Topics: prison grievance rules, jury trials, prisoner lawsuits, prison staff misconduct

Summary

Background

Kyle Richards, a prisoner in Michigan, sued Thomas Perttu, a prison employee, alleging repeated sexual abuse and that Perttu destroyed grievance forms and threatened him for trying to complain. Richards sued under 42 U.S.C. §1983, claiming constitutional violations including his right to file grievances. Perttu moved for summary judgment, saying the plaintiffs had not exhausted the prison grievance process required by the Prison Litigation Reform Act (PLRA). A magistrate held an evidentiary hearing, found Richards’s witnesses lacked credibility, and the district court dismissed the case for failure to exhaust. The Sixth Circuit reversed, holding a jury must decide exhaustion when the issue overlaps with the claim’s facts.

Reasoning

The Supreme Court considered whether the PLRA or the Constitution requires judge-only resolution of exhaustion disputes.
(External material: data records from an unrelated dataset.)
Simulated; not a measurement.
{"formula": "BaAuGa3", "space_group": "I4mm", "property": "plasma frequency and Fermi velocity", "method": {"name": "r²SCAN", "program": "The DFT code and BoltzTraP2 26.3.1", "known_error": "In our tests on 28 metals, its plasma frequencies missed the measured ones by 13% in the median and were mostly too high, most of all in the magnets Fe and FeSn, at 1.7 and 2.6 times the measured."}, "notes": ["BoltzTraP2 interpolated the bands from 180 irreducible k-points. The sums over the Fermi surface are at 300 K, without spin–orbit coupling. The plasma frequency is Drude's, unscreened. All electrons are taken to have one mean free path λ, which isn't calculated. Correlations that make electrons heavier are left out."], "structure": {"cell": {"a": 4.521, "c": 11.066}, "sites": [["Ba", "2a", 0, 0, 0], ["Au", "2a", 0, 0, 0.3714], ["Ga", "2a", 0, 0, 0.6131], ["Ga", "4b", 0, 0.5, 0.2474]], "relaxed_in": "r²SCAN", "starting_structure": "a calculated one from the Alexandria database"}, "values": {"plasma_frequency_eV": 5.35, "rms_fermi_velocity_1e5_m_per_s": 7.8, "resistivity_times_mean_free_path_1e-16_ohm_m2": 14.0, "lowest_plasma_frequency_eV": 4.35, "highest_plasma_frequency_eV": 5.79, "resistivity_times_mean_free_path_along_best_axis_1e-16_ohm_m2": 11.7, "resistivity_times_mean_free_path_along_worst_axis_1e-16_ohm_m2": 23.0}, "ground_state": {"method": "r²SCAN", "program": "dft", "energy_above_hull_meV_per_atom": 14, "magnetic_order": "none"}, "notes_on_the_results": {"notes": ["The plasma frequency is 5.79 eV in the ab plane and 4.35 along c, with a root mean square of 5.35. On their own k-mesh, these sums have 0.41 states per eV and atom at the Fermi level.", "The resistivity times λ is 11.7 × 10⁻¹⁶ Ω m² in the ab plane and 23.0 along c, with a harmonic mean of 14.0.", "The remaining notes are on the crystal's structure and ground state.", "The crystal lies 14 meV per atom above another structure of this formula, one built by analogy with a form of BaAuCd₃, in space group Cmcm."]}, "run_times": {"this_property": ["r²SCAN single point with band energies, 3 runs (5 atoms, 400 k-points): from 14 s (bands at 66 k-points) to 40 s (bands at 320 k-points) on 4 vCPUs (AMD EPYC), summing to 78 s.", "BoltzTraP2, band interpolation and Boltzmann transport, 2 runs (5 atoms, 3 bands): 8 s (180 irreducible k-points) and 9 s (66 irreducible k-points) on 4 vCPUs (Intel Xeon).", "Together these used 6.3 vCPU-minutes."]}}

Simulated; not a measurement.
{"formula": "Zr5Ru6Sn", "space_group": "Immm", "property": "Bader charges", "method": {"name": "r²SCAN, with Bader's analysis of the density", "program": "our DFT code", "known_error": "In our tests on over 100 crystals, our DFT code's and VASP's mean charges of an element differed by 0.01 e in the median, and by about 0.3 e at most, in perchlorates, where our DFT code's match a calculation with all the electrons."}, "notes": ["Sites are numbered by element in the order of the structure's list, and are given only where an element's atoms differ by 0.05 e or more.", "A Bader charge is not an oxidation state: in a salt it's usually smaller, and in an alloy it also counts how the atoms share the space.", "Our own script averages the atoms' charges, and gives any maximum of the density on a bond between two like atoms of a non-metal or metalloid to those atoms.", "Electrons between the atoms, as in an electride, count as an atom's unless the density has a maximum there.", "The values leave out spin–orbit coupling."], "structure": {"cell": {"a": 4.589, "b": 6.499, "c": 13.792}, "sites": [["Zr", "2a", 0, 0, 0], ["Zr", "4i", 0, 0, 0.3389], ["Zr", "4j", 0.5, 0, 0.1687], ["Ru", "4h", 0, 0.2559, 0.5], ["Ru", "8l", 0, 0.2477, 0.1678], ["Sn", "2d", 0.5, 0, 0.5]], "relaxed_in": "r²SCAN", "starting_structure": "a guess, made by putting other elements into another crystal's structure, and relaxing or resizing it with learned potentials"}, "values": {"mean_charges_e": {"Zr": 1.59, "Ru": -1.36, "Sn": 0.21}, "charges_of_unlike_sites_e": {"Ru1": -1.3, "Ru2": -1.39}, "mean_basin_volumes_Å3": {"Zr": 12.8, "Ru": 20.7, "Sn": 17.6}}, "ground_state": {"method": "r²SCAN", "program": "our DFT code", "energy_above_hull_meV_per_atom": 12, "magnetic_order": "none"}, "run_times": {"this_property": ["Our DFT code, r²SCAN single point with Bader charges (12 atoms, 480 k-points): 15 s on 16 vCPUs (AMD EPYC)."]}}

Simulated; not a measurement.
{"formula": "TeF6", "space_group": "Pnma", "property": "effective masses", "method": {"name": "r²SCAN+rVV10 without spin–orbit coupling or phonons, as the bare bands' conductivity masses, averaged over each edge's carriers at 300 K", "program": "The DFT code and BoltzTraP2 26.3.1"}, "notes": ["A carrier's mass is the harmonic mean over directions.", "The distance to the next band is the least at one k-point, among the states within 0.1 eV of the edge.", "The remaining notes are on the crystal's structure and ground state.", "In a crystal of molecules, the gap in r²SCAN+rVV10 was typically 35 to 45% narrower than by G₀W₀ in our tests."], "caution": "Some of these results are doubtful; see the notes after them.", "values": {"electron_mass_mₑ": 1.1, "electron_masses_by_direction_mₑ": {"along b": 1.1, "along a": 1.1, "along c": 1.1}, "electron_density_of_states_mass_mₑ": 1.1, "effective_density_of_conduction_states_at_300_K_per_cm3": 2.9e+19, "conduction_bottom_at": "Γ", "distance_to_the_next_conduction_band_eV": 0.5, "hole_mass_mₑ": 13, "hole_masses_by_direction_mₑ": {"along b": 7.7, "along c": 17, "along a": 25}, "hole_density_of_states_mass_mₑ": 13, "effective_density_of_valence_states_at_300_K_per_cm3": 1.2e+21, "valence_top_at": "Γ", "distance_to_the_next_valence_band_eV": 0.0}, "structure": {"cell": {"a": 9.298, "b": 8.451, "c": 4.897}, "sites": [["Te", "4c", 0.1268, 0.25, 0.0902], ["F", "4c", 0.0084, 0.25, 0.7903], ["F", "4c", 0.2445, 0.25, 0.3916], ["F", "8d", 0.0152, 0.0964, 0.2496], ["F", "8d", 0.239, 0.0967, 0.9325]], "relaxed_in": "r²SCAN+rVV10", "starting_structure": "a calculated one from the Materials Project"}, "ground_state": {"method": "r²SCAN+rVV10", "program": "dft", "energy_above_hull_meV_per_atom": 0, "magnetic_order": "none"}, "notes_on_the_results": {"on_the_method": {"known_error": "We have no test on crystals of molecules or on bands as narrow as its holes', whose masses depend strongly on the functional, and whose real carriers often hop as small polarons."}}, "run_times": {"this_property": ["r²SCAN+rVV10 single point with band energies, 5 runs (28 atoms, 24 k-points): from 10 s (bands at 36 k-points) to 59 s (bands at 320 k-points) on 16 vCPUs, summing to 2.6 min.", "BoltzTraP2, band interpolation and Boltzmann transport (28 atoms, 14 bands, 263 irreducible k-points): 6 s on 4 vCPUs (AMD EPYC).", "Together these used 42 vCPU-minutes."]}}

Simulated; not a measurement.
{"formula": "ZnNiO(AsO4)", "space_group": "Pnma", "property": "band gap", "method": {"name": "HSE06, without phonons or spin–orbit coupling", "program": "dft", "known_error": "In our tests on 44 magnetic insulators of 3d metals, HSE06 missed the measured gap, mostly an edge of absorption, by 0.7 eV on average, and was usually too wide."}, "notes": ["The least direct gap is taken within one spin.", "HSE06 can hold up moments and open a false gap in a compound that is really a metal, as many with one d electron or a mixed valence are.", "Coordinates of k are in the reciprocal axes of the conventional cell.", "The remaining notes are on the crystal's structure and ground state.", "r²SCAN+U can choose the wrong magnetic order, or give one to a crystal that really has none."], "structure": {"cell": {"a": 7.807, "b": 5.951, "c": 8.08}, "sites": [["Zn", "4c", 0.0076, 0.25, 0.3102], ["Ni", "4a", 0, 0, 0], ["As", "4c", 0.3446, 0.25, 0.8202], ["O", "4c", 0.0028, 0.25, 0.5405], ["O", "4c", 0.1474, 0.25, 0.9057], ["O", "4c", 0.3924, 0.25, 0.4049], ["O", "8d", 0.1412, 0.5118, 0.2042]], "relaxed_in": "r²SCAN+U (U = 2.4 eV on Ni)", "starting_structure": "a calculated one from the Materials Project"}, "values": {"band_gap_eV": 1.89, "gap_type": "indirect", "valence_top_at": "Γ", "conduction_bottom_at": "zone-boundary point k = (0, 0.5, 0.5)", "least_direct_gap_eV": 2.05, "least_direct_gap_at": "zone-boundary point k = (0, 0.5, 0.5)", "sizes_of_the_largest_moments_within_atomic_spheres_μB": {"Ni": 1.0, "O": 0.15}}, "ground_state": {"method": "r²SCAN+U", "program": "dft", "energy_above_hull_meV_per_atom": 77, "band_gap_eV": 0.41, "magnetic_order": "ferromagnetic"}, "notes_on_the_results": {"notes": ["Both edges belong to the majority spin.", "The remaining notes are on the crystal's structure and ground state.", "The crystal's relaxation began in space group P2_12_12_1 with 32 atoms in the primitive cell, and ended within 0.03 Å of the higher symmetry of space group Pnma.", "The gap depends on the magnetic order: on the k-points of the final runs in r²SCAN+U, an order with opposed spins at +2.0 meV per Ni has a gap about 0.5 eV wider than the given order's."]}, "run_times": {"this_property": ["HSE06 single point with band energies (32 atoms, 24 k-points, bands at 4 k-points, spin-polarised): 3.0 min on 16 vCPUs (Intel Xeon)."]}}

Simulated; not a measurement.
{"formula": "Y2Rh3PtSi4", "space_group": "P-4m2", "property": "orbital make-up of the electronic states", "method": {"name": "r²SCAN, with Löwdin's projections of the states", "program": "our DFT code", "known_error": "In our tests on 61 crystals, our DFT code and VASP agreed within 0.05 eV on a centre and 1 point on a share nine times in ten, but another choice of orbitals often changes a share by 10 to 60% of itself, and typically moves a centre by 0.1 eV, or by 0.3 for an early metal's d and 0.7 for a metal's p."}, "notes": ["Our DFT code projects the states on free atoms' orbitals, made orthogonal by Löwdin's method, and our own script averages over energy, so counts and shares are approximate.", "A shell's centre is the mean energy of the middle 80% of its filled states, over all its element's atoms, and its marks are the means around their 10% and 90% points. Its count includes its share of the bonds, so a formally empty shell has one too.", "Energies are from the Fermi level, and states are counted down to −12 eV, or −17 for Y 4d and Si 3p. A shell may have gaps between its marks, so its centre is a mean and needn't be a level. Weight in a distant band can pull a mark far out, and the centre too.", "Densities of states are of both spins, and are converged to about 5%, except beside narrow peaks and in dips. Those at the Fermi level are averaged over about 0.1 eV, so beside a steep edge they take in its tail.", "The rest of the states lies in shells that aren't named, such as most elements' outer s, or in no orbital, as between the atoms. Most metals' empty p shells aren't projected on, so their neighbours' counts and shares take in part of that weight.", "The d shell of Y is wide enough to take in part of the neighbours' states, so its weight in the filled states and at the Fermi level can be too high.", "These states are calculated without spin–orbit coupling, which would split Pt 5d."], "values": {"filled_shells": {"Y 4d": {"electrons_per_atom": 2.1, "centre_eV": -2.77, "lower_mark_eV": -7.9, "upper_mark_eV": -0.3}, "Rh 4d": {"electrons_per_atom": 8.4, "centre_eV": -3.29, "lower_mark_eV": -5.6, "upper_mark_eV": -1.4}, "Pt 5d": {"electrons_per_atom": 8.9, "centre_eV": -4.57, "lower_mark_eV": -6.5, "upper_mark_eV": -2.4}, "Si 3p": {"electrons_per_atom": 2.8, "centre_eV": -3.92, "lower_mark_eV": -6.8, "upper_mark_eV": -0.7}}, "states_at_the_fermi_level_per_eV_per_atom": 0.38, "mean_states_per_eV_per_atom_in_ranges_from_the_fermi_level": {"−1.5 to 0 eV": 0.5, "−0.3 to 0 eV": 0.49, "0 to 0.3 eV": 0.4, "0 to 1.5 eV": 0.38}, "shares_at_the_fermi_level_percent": {"Si 3p": 30, "Y 4d": 29, "Rh 4d": 27, "Pt 5d": 5, "the rest": 9}, "states_at_the_fermi_level_per_eV_per_atom_of_its_element": {"Y 4d": 0.55, "Rh 4d": 0.34, "Pt 5d": 0.2, "Si 3p": 0.28}}, "structure": {"cell": {"a": 4.075, "c": 9.943}, "sites": [["Y", "2g", 0, 0.5, 0.2583], ["Rh", "1a", 0, 0, 0], ["Rh", "2g", 0, 0.5, 0.6266], ["Pt", "1b", 0.5, 0.5, 0], ["Si", "1c", 0.5, 0.5, 0.5], ["Si", "1d", 0, 0, 0.5], ["Si", "2g", 0, 0.5, 0.8625]], "relaxed_in": "r²SCAN", "starting_structure": "a calculated one from the Alexandria database"}, "ground_state": {"method": "r²SCAN", "program": "our DFT code", "energy_above_hull_meV_per_atom": 72, "magnetic_order": "none"}, "notes_on_the_results": {"notes": ["Within 1.5 eV of the Fermi level the density of states, per eV and atom and averaged over about 0.1 eV, is highest (0.66) at −0.35 eV. Within 1.5 eV of the Fermi level it is lowest (0.25) at +1.20 eV."]}, "run_times": {"this_property": ["Our DFT code, r²SCAN single point with density of states (10 atoms, 324 k-points, 1,792-point k-mesh for the density of states): 24 s on 16 vCPUs (AMD EPYC)."]}}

It interpreted the PLRA as silent about who decides factual disputes and relied on the long-standing federal practice that factual questions tied to the merits go to a jury. The Court explained that when exhaustion is an affirmative defense and its facts are intertwined with a claim that would be tried to a jury, the usual practice is to preserve the jury right. The Court therefore held parties are entitled to a jury trial on PLRA exhaustion when that issue is intertwined with a claim covered by the Seventh Amendment.

Real world impact

The ruling means courts should not dismiss prisoner claims on exhaustion without offering a jury when the same facts also decide the claim’s merits. That matters especially because grievance deadlines often pass quickly, making refiling impractical. The decision preserves jury fact-finding in many prisoner lawsuits and limits the ability of judges to resolve intertwined exhaustion disputes alone.

Dissents or concurrances

Justice Barrett dissented, arguing the Court should have decided the constitutional question and that the PLRA’s silence does not imply a statutory jury right; she would have reversed the Sixth Circuit.